Published online by Cambridge University Press: 05 August 2012
In this chapter, we discuss constitutive model development for elastic materials. A material is considered purely elastic if it lacks the means to internally dissipate energy during deformation. Thus, a purely elastic material will not exhibit hysteresis or rate dependence. In addition, the deformation of an elastic material is reversible. Removal of load will allow the material to regain its original shape. A thermoelastic material model was used to introduce the concepts of constitutive modeling in Chapter 4. While many of the results from the analysis in Chapter 4 will be restated here, the reader may refer back to Chapter 4 for the detailed derivations.

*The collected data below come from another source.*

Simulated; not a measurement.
{"formula": "NaPb2MnF11", "space_group": "C2/m", "property": "magnetic ordering temperature, exchange couplings and magnons", "method": {"name": "r²SCAN+U (U = 1.7 eV on Mn) fit to collinear orders' energies, with a classical Monte Carlo", "program": "The DFT code and UppASD 6.0.2", "known_error": "On oxides and fluorides with a U it was mostly too low, and came within a quarter of the measured ordering temperature for 7 of 9 in our first test but only 1 of 11 in a second, where it gave 0.1 to 2 times the measured one, and it was far too high for a ferromagnetic iodide."}, "notes": ["The couplings are from the energies of collinear orders, with the relaxed crystal held. 10 runs were made, in cells of up to 30 atoms. The k-meshes have 48 to 56 points.", "They are fitted to E = −Σ J e·e over pairs of unit vectors, so a positive J favours parallel spins. There are 5 couplings, out to 9.2 Å, which take in those of longer bonds. They have as many terms as there are energies, so nothing tests the fit.", "The magnons are from linear spin-wave theory without anisotropy.", "The Curie–Weiss temperature is much rougher than an ordering temperature, and can have the wrong sign where couplings compete.", "A coupling's neighbours are the number of such pairs that an atom of its first site has, on average.", "With the same couplings, quantum spins S would have mean-field and Curie–Weiss temperatures (S + 1)/S times as large as these classical ones.", "With a U the couplings and magnons may still be too strong. Classical spins order too low, which can hide that in the temperature.", "The values leave out spin–orbit coupling.", "The remaining notes are on the crystal's structure and ground state.", "In our tests on five chlorides and bromides, the gap in r²SCAN with a U was up to 1.5 eV too narrow. We have tested no fluoride, whose gap may be several eV too narrow.", "r²SCAN+U can choose the wrong magnetic order, or give one to a crystal that really has none."], "caution": "The crystal's structure or ground state is in some doubt; see the notes after the results.", "structure": {"cell": {"a": 9.324, "b": 6.843, "c": 8.013, "beta": 116.55}, "sites": [["Na", "2a", 0, 0, 0], ["Pb", "4i", 0.4958, 0, 0.7665], ["Mn", "2c", 0, 0, 0.5], ["F", "2d", 0, 0.5, 0.5], ["F", "4g", 0, 0.3233, 0], ["F", "4i", 0.2477, 0, 0.6488], ["F", "4i", 0.2622, 0, 0.1045], ["F", "8j", 0.0154, 0.1988, 0.31]], "relaxed_in": "r²SCAN+U (U = 1.7 eV on Mn)", "starting_structure": "a calculated one from the Open Quantum Materials Database"}, "values": {"neel_temperature_K": 48, "mean_field_temperature_K": 91, "curie_weiss_temperature_K": -114, "model_keeps_the_order": true, "magnon_bandwidth_meV": 10, "fastest_magnon_speed_km_per_s": 7.1, "slowest_magnon_speed_km_per_s": 1.3, "mean_spins_with_what_they_induce_μB": {"Mn": 5.0}, "chief_couplings": [{"pair": "Mn–Mn", "distance_Å": 5.78, "neighbours": 4, "spins": "opposed", "J_meV": -6.2}, {"pair": "Mn–Mn", "distance_Å": 6.84, "neighbours": 2, "spins": "parallel", "J_meV": -0.76}, {"pair": "Mn–Mn", "distance_Å": 8.01, "neighbours": 2, "spins": "parallel", "J_meV": -0.57}, {"pair": "Mn–Mn", "distance_Å": 8.01, "neighbours": 4, "spins": "opposed", "J_meV": -0.45}, {"pair": "Mn–Mn", "distance_Å": 9.18, "neighbours": 2, "spins": "parallel", "J_meV": -0.15}]}, "ground_state": {"method": "r²SCAN+U", "program": "dft", "energy_above_hull_meV_per_atom": 82, "magnetic_order": "antiferromagnetic"}, "notes_on_the_results": {"notes": ["All of one atom's couplings add up to: Mn +23.6 meV. In such a sum each counts as positive where it favours this order. In the model, parallel spins lie 27 meV per spin above this order, with the structure held.", "In the model this order is stable against every small turn, so no spiral, canting or other order lies lower.", "The remaining notes are on the crystal's structure and ground state.", "The crystal's relaxation moved far from the starting structure."]}, "run_times": {"this_property": ["r²SCAN+U single point, 10 runs (30 atoms, spin-polarised): from 17 s (48 k-points) to 46 s (56 k-points) on 16 vCPUs (Intel Xeon), summing to 4.3 min.", "UppASD, classical Heisenberg Monte Carlo temperature scan with the model's ground state and spin waves (2 spins and 14 couplings per cell, supercells of some thousands of spins): 21 s on 16 vCPUs (AMD EPYC).", "Together these used 75 vCPU-minutes."]}}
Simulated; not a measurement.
{"formula": "BaSi7P10", "space_group": "P1", "property": "Pockels effect", "method": {"name": "r²SCAN perturbation theory for χ⁽²⁾, the Raman tensors, the Born charges and the vibrations at Γ, in a clamped cell at 0 K and at low optical frequency", "program": "The DFT code, with our own scripts for combining those by Veithen, Gonze and Ghosez's formula", "known_error": "In our tests on three crystals whose gaps in r²SCAN are under 1.5 eV, CdSe's r was 0.9 times the measured one, GaAs's 1.4 times, and CuCl's had the wrong sign."}, "notes": ["r is in Voigt's notation, with x along a and y in the plane of a and b. Symmetry gives the entries that aren't listed, and all change sign in the inverted crystal.", "Each largest value is over all polarisations of the light and directions of the field. The field's sense, which isn't given, is the one that makes r positive, and its parts' signs follow that.", "A field E changes the refractive index n by −n³rE/2.", "The electrons' and the ions' parts are given for the six largest entries only."], "structure": {"cell": {"a": 6.218, "b": 8.157, "c": 8.203, "alpha": 106.8, "beta": 98.75, "gamma": 105.32}, "sites": [["Ba", "1a", -0.002, 0.0011, 0.0004], ["Si", "1a", 0.0407, 0.825, 0.4482], ["Si", "1a", 0.2354, 0.586, 0.0878], ["Si", "1a", 0.4145, 0.2986, 0.7394], ["Si", "1a", 0.4861, 0.6427, 0.5236], ["Si", "1a", 0.5692, 0.0114, 0.3634], ["Si", "1a", 0.6651, 0.3833, 0.1722], ["Si", "1a", 0.9463, 0.4645, 0.6196], ["P", "1a", 0.1008, 0.3566, 0.8182], ["P", "1a", 0.2087, 0.7265, 0.6459], ["P", "1a", 0.2784, 0.092, 0.4575], ["P", "1a", 0.3527, 0.4327, 0.2535], ["P", "1a", 0.4493, 0.8453, 0.0837], ["P", "1a", 0.5436, 0.1678, 0.9136], ["P", "1a", 0.6659, 0.554, 0.7262], ["P", "1a", 0.7554, 0.9069, 0.5576], ["P", "1a", 0.8352, 0.255, 0.3486], ["P", "1a", 0.9178, 0.6393, 0.1659]], "relaxed_in": "r²SCAN", "starting_structure": "a calculated one from the Open Quantum Materials Database"}, "values": {"largest_r_pm_per_V": 6.05, "largest_n3r_pm_per_V": 197, "largest_n3r_over_the_permittivity_along_the_field_pm_per_V": 13.9, "of_the_largest_r": {"light_polarised": "at θ = 53° from z and φ = −58° from x", "field": "at θ = 51° from z and φ = −68° from x", "electrons_part_pm_per_V": 6.11, "ions_part_pm_per_V": -0.06, "clamped_permittivity_along_the_field": 14.2, "vibrations_that_give_most": [{"frequency_cm-1": 69, "part_pm_per_V": -0.55, "kinetic_energy": "76% on Ba, 14% on P and 10% on Si"}, {"frequency_cm-1": 149, "part_pm_per_V": 0.35, "kinetic_energy": "75% on P and 22% on Si"}]}, "r_pm_per_V": {"r11": 3.75, "r32": 3.13, "r43": 2.96, "r51": -2.27, "r13": -2.26, "r62": -1.8, "r33": 1.7, "r23": -1.62, "r42": -1.62, "r21": -1.19, "r63": 0.99, "r52": 0.87, "r41": 0.8, "r22": 0.8, "r12": 0.54, "r53": -0.52, "r31": -0.08, "r61": 0.06}, "electrons_parts_pm_per_V": {"r11": 3.19, "r32": 3.08, "r43": 3.11, "r51": -2.26, "r13": -2.27, "r62": -1.7}, "ions_parts_pm_per_V": {"r11": 0.55, "r32": 0.05, "r43": -0.15, "r51": -0.01, "r13": 0.02, "r62": -0.1}, "refractive_indices_for_light_polarised": {"at θ = 36° from z and φ = 86° from x": 3.133, "at θ = 89° from z and φ = 177° from x": 3.15, "at θ = 54° from z and φ = −93° from x": 3.209}}, "ground_state": {"method": "r²SCAN", "program": "dft", "energy_above_hull_meV_per_atom": 0, "magnetic_order": "none"}, "notes_on_the_results": {"notes": ["The electrons' response keeps r²SCAN's own gap, which is about 1.2 eV on its k-mesh, though a mesh can miss the band edges. The cell is clamped, as above its acoustic resonances, so the part that a piezoelectric strain adds is left out.", "The product n³r is largest for about the same light and field as r.", "The ratio of n³r to the clamped permittivity along the field is largest for about the same light and field as r.", "The remaining notes are on the crystal's structure and ground state.", "At its size, the gap in r²SCAN is typically 20 to 40% too narrow, by our tests, and can be under half the real one."]}, "run_times": {"this_property": ["r²SCAN DFPT Raman tensors and χ⁽²⁾ with their ground state (18 atoms, 36 k-points, 175-point k-mesh for the density and further k-points of its own for the field's response): 19 min on 16 vCPUs (AMD EPYC).", "r²SCAN DFPT Γ-point phonons, permittivity and Born charges with their ground state (18 atoms, 80 k-points, further k-points of its own for the field's response): 3.5 min on 16 vCPUs (AMD EPYC).", "Together these used 6.0 vCPU-hours."]}}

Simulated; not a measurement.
{"formula": "Nb8Co2PdSb4", "space_group": "I-42m", "property": "relaxed structure and formation energy", "method": {"name": "r²SCAN", "program": "dft", "known_error": "On magnetic metals in our tests, it missed measured formation enthalpies by 0.08 eV per atom and volumes by 2% on average. Its competing phases and elements may have used any of our builds. Put on one zero, their energies agreed within 0.13 meV per atom in nine of ten, but about one magnetic run in fifty ended in another state."}, "notes": ["A learned potential took the relaxation's first steps, and DFT finished it. No distortion of lower symmetry was looked for, except any that an order of spins or orbitals brings, so the crystal may be unstable against one.", "The values with spin–orbit coupling rest on a further run, with no atom moved and the spins started along c. All the others leave it out.", "The hull is built from a list of measured and predicted phases of these elements, in the same method. Most of those were relaxed by a learned potential and then loosely by DFT, which in a few left the potential's cell as it was.", "In our tests the cohesive energies of 22 transition metals missed by 0.4 eV per atom on average, and a compound carries its elements' errors in proportion.", "The states at the Fermi level are averaged over about 0.1 eV.", "Our list of phases has no other structure of this formula, so none was compared.", "The relaxed crystal is itself among the listed phases, one from the Materials Project.", "r²SCAN puts the magnetic metals Cr, Fe and Co too low in energy beside many of their compounds, so one that has been made can seem unstable, most of all where that element is among its competing phases. In our tests, the formation energies of CoSb, Co₂P, Zr₂Co, HfCo₂, FeGe, FeSi and Cr₃Si lay about 0.1 to 0.2 eV per atom above measured ones, but those of Pt's alloys with Cr or Fe (CrPt₃, FePt, FePt₃ and Fe₃Pt) lay about as far below.", "r²SCAN can give a metal moments that are too large, or that the real one lacks, and can choose the wrong order."], "structure": {"cell": {"a": 10.512, "c": 4.937}, "sites": [["Nb", "16j", 0.0802, 0.2962, 0.242], ["Co", "4c", 0, 0.5, 0], ["Pd", "2a", 0, 0, 0], ["Sb", "8i", 0.1509, 0.1509, 0.7225]], "relaxed_in": "r²SCAN", "before_relaxation": {"source": "a calculated one from the Materials Project", "space_group": "I-42m", "cell": {"a": 10.575, "c": 4.942}, "sites": [["Nb", "16j", 0.0793, 0.2966, 0.2441], ["Co", "4c", 0, 0.5, 0], ["Pd", "2a", 0, 0, 0], ["Sb", "8i", 0.1519, 0.1519, 0.7241]]}}, "values": {"formation_energy_eV_per_atom": -0.309, "energy_above_hull_meV_per_atom": 63, "cohesive_energy_eV_per_atom": 5.32, "band_gap_eV": 0.0, "states_at_fermi_level_per_eV_per_atom": 0.72, "unenhanced_sommerfeld_coefficient_mJ_per_K2_per_mol_of_atoms": 1.7, "density_g_per_cm3": 8.86, "volume_Å3_per_atom": 18.18, "magnetic_order": "antiferromagnetic", "kind_of_order_is_decided_in_this_method": true, "net_moment_μB_per_formula_unit": 0.0, "formation_energy_with_spin_orbit_eV_per_atom": -0.309, "band_gap_with_spin_orbit_eV": 0.0, "states_at_fermi_level_with_spin_orbit_per_eV_per_atom": 0.73, "dimensions_of_bonding": 3, "is_polar": false, "nearest_neighbours_Å": {"Co–Co": 2.47, "Nb–Co": 2.59, "Pd–Sb": 2.63}, "neighbours": {"Nb": "2 Co at 2.59 and 2.63 Å, 4 Sb at 2.87 to 3.08 Å and 7 Nb at 2.92 to 3.26 Å", "Co": "2 Co at 2.47 Å and 8 Nb (4 at 2.59 and 4 at 2.63 Å)", "Pd": "4 Sb at 2.63 Å [tetrahedron, angles 106 to 117°]", "Sb": "1 Pd at 2.63 Å and 8 Nb at 2.87 to 3.08 Å"}, "shortest_distances_of_other_pairs_Å": {"Nb–Pd": 3.44, "Sb–Sb": 3.84}, "lowest_mixture_of_other_formulas": [{"formula": "Nb3Sb", "space_group": "Pm-3n", "share_of_atoms": 0.527, "formation_energy_eV_per_atom": -0.364, "structure_is_from": "the Materials Project"}, {"formula": "Nb4Co5Sb5", "space_group": "I-4", "share_of_atoms": 0.373, "formation_energy_eV_per_atom": -0.366, "structure_is_from": "OQMD"}, {"formula": "NbPd2", "space_group": "Immm", "share_of_atoms": 0.095, "formation_energy_eV_per_atom": -0.436, "structure_is_from": "the Materials Project"}, {"formula": "Pd2Sb", "space_group": "Cmc2_1", "share_of_atoms": 0.005, "formation_energy_eV_per_atom": -0.446, "structure_is_from": "the Materials Project"}], "energy_above_that_mixture_meV_per_atom": 63}, "notes_on_the_results": {"notes": ["The formation energy is relative to bcc Nb, ferromagnetic fcc Co (lower in r²SCAN than its usual form), fcc Pd (ferromagnetic in r²SCAN, unlike the real metal; the moments lower that metal by about 10 meV per Pd atom) and rhombohedral Sb."]}, "run_times": {"relaxation_and_ground_state": ["The learned potential PET-OMat, first guess at the structure, which DFT may not use (15 atoms): 8 s on 4 vCPUs (AMD EPYC).", "r²SCAN single point, 11 runs: from 21 s (15 atoms, 45 k-points, spin-polarised) to 3.2 min (30 atoms, 80 k-points, spin-polarised, light settings) on 4 vCPUs, summing to 15 min.", "r²SCAN single point, 3 runs (spin-polarised): from 16 s (15 atoms, 160 k-points, light settings) to 1.8 min (30 atoms, 180 k-points) on 16 vCPUs, summing to 3.7 min.", "r²SCAN single point (30 atoms, 96 k-points, spin-polarised, light settings): 7 s on one H100 GPU.", "r²SCAN relaxation, 3 runs (spin-polarised): from 23 s (15 atoms, 160 k-points, 5 steps) to 2.4 min (30 atoms, 80 k-points, 5 steps) on 16 vCPUs (AMD EPYC), summing to 3.5 min.", "r²SCAN single point with band energies (30 atoms, 180 k-points, bands at 118 k-points, spin-polarised): 6.1 min on 16 vCPUs (Intel Xeon).", "r²SCAN single point with density of states (30 atoms, 48 k-points, 384-point k-mesh for the density of states, spin-polarised): 1.9 min on 16 vCPUs (AMD EPYC).", "r²SCAN+SOC single point with density of states (30 atoms, 48 k-points, 384-point k-mesh for the density of states): 30 min on 16 vCPUs (AMD EPYC).", "Together these used 13 vCPU-hours and 7 s of an H100."]}}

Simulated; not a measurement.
{"formula": "LaInSn2Cl8", "space_group": "P-1", "property": "orbital make-up of the electronic states", "method": {"name": "r²SCAN+rVV10, with Löwdin's projections of the states", "program": "our DFT code", "known_error": "In our tests on 61 crystals, our DFT code and VASP agreed within 0.05 eV on a centre and 1 point on a share nine times in ten, but another choice of orbitals often changes a share by 10 to 60% of itself, and typically moves a centre by 0.1 eV, or by 0.3 for an early metal's d and 0.7 for a metal's p."}, "notes": ["Our DFT code projects the states on free atoms' orbitals, made orthogonal by Löwdin's method, and our own script averages over energy, so counts and shares are approximate.", "A shell's centre is the mean energy of the middle 80% of its filled states, over all its element's atoms, and its marks are the means around their 10% and 90% points. Its count includes its share of the bonds, so a formally empty shell has one too.", "Energies are from the valence-band top, and states are counted down to −12 eV, or −17 for La 5d, In 5s, In 5p, Sn 5s, Sn 5p and Cl 3p. A shell may have gaps between its marks, so its centre is a mean and needn't be a level. Weight in a distant band can pull a mark far out, and the centre too.", "The shares of the highest filled and the lowest empty state are means over any states that are degenerate with them. Those within 0.3 eV can differ, since a flatter band nearby can outweigh that state.", "The rest of the states lies in shells that aren't named, such as most elements' outer s, or in no orbital, as between the atoms. Most metals' empty p shells aren't projected on, so their neighbours' counts and shares take in part of that weight.", "The d shell of La is wide enough to take in part of the neighbours' states, so its weight in the filled states can be too high.", "The f shell of La is empty in the free atom, so its count is mixed in from other states, and its weight in the filled states depends much on the projection.", "r²SCAN puts the empty f levels of La too low, so their share of the lowest empty states can be too high.", "These states are calculated without spin–orbit coupling, which would split In 5p and Sn 5p.", "The remaining notes are on the crystal's structure and ground state.", "The gap of a halide in r²SCAN+rVV10 is typically 25 to 35% too narrow, by our tests."], "values": {"filled_shells": {"La 5d": {"electrons_per_atom": 1.5, "centre_eV": null, "lower_mark_eV": null, "upper_mark_eV": -1.7}, "La 4f": {"electrons_per_atom": 0.2, "centre_eV": -2.3, "lower_mark_eV": -3.5, "upper_mark_eV": -0.8}, "In 5s": {"electrons_per_atom": 1.9, "centre_eV": -1.85, "lower_mark_eV": -4.5, "upper_mark_eV": -0.1}, "In 5p": {"electrons_per_atom": 0.7, "centre_eV": null, "lower_mark_eV": null, "upper_mark_eV": -2.1}, "Sn 5s": {"electrons_per_atom": 1.9, "centre_eV": -4.7, "lower_mark_eV": -8.0, "upper_mark_eV": -0.7}, "Sn 5p": {"electrons_per_atom": 1.4, "centre_eV": null, "lower_mark_eV": null, "upper_mark_eV": -1.2}, "Cl 3p": {"electrons_per_atom": 5.4, "centre_eV": -2.72, "lower_mark_eV": -4.3, "upper_mark_eV": -1.5}}, "shares_within_0.3_eV_of_the_valence_band_top_percent": {"In 5s": 45, "Cl 3p": 38, "Sn 5s": 6, "Sn 5p": 6, "La 5d": 2, "La 4f": 1, "the rest": 2}, "shares_within_0.3_eV_of_the_conduction_band_bottom_percent": {"La 4f": 55, "Sn 5p": 22, "In 5p": 7, "La 5d": 7, "Cl 3p": 3, "Sn 5s": 1, "the rest": 6}, "shares_of_the_highest_filled_state_percent": {"In 5s": 44, "Cl 3p": 40, "Sn 5s": 8, "Sn 5p": 5, "La 4f": 1, "the rest": 2}, "shares_of_the_lowest_empty_state_percent": {"Sn 5p": 41, "In 5p": 19, "La 4f": 12, "La 5d": 11, "Cl 3p": 5, "Sn 5s": 2, "the rest": 11}}, "structure": {"cell": {"a": 6.028, "b": 6.692, "c": 9.269, "alpha": 85.14, "beta": 85.26, "gamma": 90.34}, "sites": [["La", "1a", 0, 0, 0], ["In", "1b", 0, 0, 0.5], ["Sn", "2i", 0.5331, 0.5114, 0.7391], ["Cl", "2i", 0.2305, 0.8299, 0.7695], ["Cl", "2i", 0.2713, 0.8683, 0.2186], ["Cl", "2i", 0.262, 0.3544, 0.9641], ["Cl", "2i", 0.2588, 0.3738, 0.5786]], "relaxed_in": "r²SCAN+rVV10", "starting_structure": "a calculated one from the Alexandria database"}, "ground_state": {"method": "r²SCAN+rVV10", "program": "our DFT code", "energy_above_hull_meV_per_atom": 98, "magnetic_order": "none"}, "notes_on_the_results": {"notes": ["Part of La 5d lies far down, among the s bands, which pull its lower mark down to −15.0 eV, and can pull its centre too, which comes out at −4.81 eV, so neither is given as a value.", "Part of In 5p lies far down, among the s bands, which pull its lower mark down to −15.1 eV, and can pull its centre too, which comes out at −5.42 eV, so neither is given as a value.", "Part of Sn 5p lies far down, among the s bands, which pull its lower mark down to −14.9 eV, and can pull its centre too, which comes out at −4.87 eV, so neither is given as a value."]}, "run_times": {"this_property": ["Our DFT code, r²SCAN+rVV10 single point with density of states (12 atoms, 48 k-points, 486-point k-mesh for the density of states): 36 s on 16 vCPUs (Intel Xeon)."]}}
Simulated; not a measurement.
{"formula": "YRhBN", "space_group": "P4/nmm", "property": "optical response and colour of a metal", "method": {"name": "r²SCAN", "program": "dft", "known_error": "In our tests on 21 metals, its reflectance near 633 nm missed the measured one by 4 percentage points in the median, but by 19 to 28 in copper, TiN and AuAl₂, and in an earlier test by 38 in VN."}, "notes": ["The spectrum is that of independent particles, without local fields or spin–orbit coupling. The free electrons' damping isn't calculated, but taken as 0.1 eV. The transitions between bands are smeared by 0.1 eV, and their lifetimes, which would smooth peaks and dips, are left out.", "A reflectance is a flat surface's at normal incidence, and the colour is that of its mirror reflection in daylight. They and ε are means over polarisations. The film is free-standing and has that mean ε, and the sunlight is AM1.5G. The sphere is far smaller than the wavelength, and a value for a range is a mean over photon energy. The dip is the lowest clear local minimum from 390 to 750 nm, and its place is only rough.", "The lowest plasmon is taken as the first energy at which ε₁ rises through zero with an ε₂ under 2, or under 5 if that zero is sharp. The strongest peak of energy loss can lie far higher. Over 8 eV ε₁ often grazes zero, so the plasmon can be many eV wide, and another zero could have counted. Its energy hasn't been tested against measurement."], "values": {"unscreened_plasma_energy_of_free_electrons_eV": 3.44, "least_unscreened_plasma_energy_over_polarisations_eV": 3.35, "polarisation_of_plasmon_and_onset": "none, as they are those of the mean ε", "lowest_plasmon_eV": 16.89, "interband_onset_eV": null, "reflectance_percent": {"450 nm": 32, "550 nm": 42, "633 nm": 42, "650 nm": 41}, "permittivity_at_633_nm": {"ε1": 4.9, "ε2": 11}, "dip_in_reflectance": {"wavelength_nm": 450, "reflectance_percent": 32}, "interband_ε2": {"0.5 eV": 10, "0.75 eV": 32, "1 eV": 36, "1.25 eV": 14, "1.5 eV": 9.4, "2 eV": 11, "3 eV": 10, "5 eV": 6.6}, "colour_CIELAB": {"L*": 71, "a*": -3, "b*": 11, "C*": 11}, "sunlight_absorbed_by_an_opaque_piece_percent": 54, "daylight_through_a_10_nm_film_percent": 39, "width_of_hyperbolic_range_eV": 0.0, "absorption_of_a_small_sphere_in_water_um2_per_um3": {"400 to 700 nm": 18, "700 to 1350 nm": 8.6}, "mean_interband_ε2_from_800_to_2500_nm": 21}, "structure": {"origin_choice": 2, "cell": {"a": 3.699, "c": 7.411}, "sites": [["Y", "2c", 0.25, 0.25, 0.3361], ["Rh", "2a", 0.75, 0.25, 0], ["B", "2c", 0.25, 0.25, 0.8451], ["N", "2c", 0.25, 0.25, 0.6445]], "relaxed_in": "r²SCAN", "starting_structure": "a calculated one from the Open Quantum Materials Database"}, "ground_state": {"method": "r²SCAN", "program": "dft", "energy_above_hull_meV_per_atom": 0, "magnetic_order": "none"}, "notes_on_the_results": {"notes": ["The free electrons' plasma energy is 3.44 eV (3.5 across c and 3.3 along c). The mean ε₁ first rises through zero at 0.57 eV, but with an ε₂ of 19 that is too damped to count as a plasmon. The lowest zero that is sharp, or has little loss, is the plasmon at 16.89 eV.", "Up to 8 eV, the mean ε₂ of the transitions between bands has local peaks of 36 at 0.9 eV and 7.2 at 6.2 eV. It is already over 1 at 0.3 eV, the lowest energy that is looked at, so no onset is given. A clear window, in which it stays under 1 just above the plasmon, is looked for only where the plasmon lies under 5 eV.", "At 633 nm, depending on the polarisation, it reflects 43% across c and 39% along c, a contrast of 4 points.", "Between 0.5 and 5 eV, a small sphere of it in water absorbs with its most prominent peak at 2.49 eV, where its cross-section for each volume is 25 μm² per μm³ and ε is −0.05 + 6.3i for the polarisation that absorbs most. By 5 eV that cross-section has risen further, to 52. The sphere's plasmon needs ε₁ near −3.5 and a small ε₂.", "From 3.69 eV to 5.23 eV, ε₁ is negative for one polarisation and positive for another, and that is the widest of several such stretches. But to count as hyperbolic it has to be larger in size than ε₂ in both, and no such range is 0.05 eV wide. Within that stretch it comes nearest at 4.08 eV, where ε is 4.1 + 6.3i across c and −4.6 + 10i along c."]}, "run_times": {"this_property": ["r²SCAN single point with independent-particle optics (8 atoms, 576 k-points, 53 empty bands): 27 min on 4 vCPUs (AMD EPYC)."]}}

While first developing the general framework for finite thermoelasticity, we will also discuss specialization of the model for isothermal finite elasticity, which assumes constant uniform temperature fields, hyperelastic materials for which there exists a strain energy function, and linear thermoelastic materials for which stress and strain are proportional. While the linear dependence between stress and strain works well for some materials, many engineering materials such as natural and synthetic polymers exhibit strong nonlinearity of the stress-strain curve even before yielding. This leads to a material nonlinearity in the constitutive response functions. In addition, subjecting any material model to large strains leads to a geometric nonlinearity. Large strain deformation is referred to as finite deformation. Interestingly, some of these polymers may be deformed to very large strains and recover their original shape when released.